According to the article on amendments to the Income Tax Act and related tax legislation, from which Year of Assessment is the corporate income tax rate reduced to 20%?

**EXTRACTED TEXT:**
──────────
Tax Files

Amendments to the Income Tax Act, the Economic Expansion Incentives (Relief from Income Tax) Act and the Goods and Services Tax Act

On 17 November 2004, the Income Tax (Amendment) Act 2004, the Economic Expansion Incentives (Relief from Income Tax) (Amendment No 2) Act 2004 and the Goods and Services Tax (Amendment) Act 2004 were all passed in Parliament. This article considers some of the important amendments to the above legislation.

 


Amendment to Income Tax Act

The main purpose of the Income Tax (Amendment) Act (‘Amendment Act’) is to implement the income tax changes announced in the 2004 Budget. It also seeks to address the Singapore income tax treatment on limited liability partnerships (‘LLP’) and makes provision for the marriage and parenthood measures announced by the Prime Minister during his National Day Rally speech on 22 August 2004.

 

Some of the key changes effected by the Amendment Act include the following:

 

Reduction in corporate income tax rate

The corporate income tax rate is reduced to 20% with effect from the Year of Assessment (‘YA’) 2005. Consequently, payments to non-residents for technical assistance and services and management services are also subject to Singapore withholding tax at 20% (previously 22%).
──────────
**ENTRIES SHOWN:**
O 0.533 13.008 8.996
O 4.7 14.093 9.02
O 7.607 4.566 9.108
Rh 3.038 4.875 9.103
B 8.881 5.067 9.112
Fe 2.938 10.063 9.148
O 3.205 12.209 9.089
Rh 7.511 12.498 9.092
B 4.485 12.693 9.095
Fe 2.912 0.112 9.164
Fe 7.335 2.454 9.155
O 1.083 4.232 9.233
Fe 7.374 7.758 9.182
O 5.565 11.86 9.191
O 8.737 8.844 10.432
O 4.264 1.206 10.451
Fe 1.369 2.54 10.51
B 4.498 2.563 10.515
──────────
**TASK OUTPUT:**
Year of Assessment 2005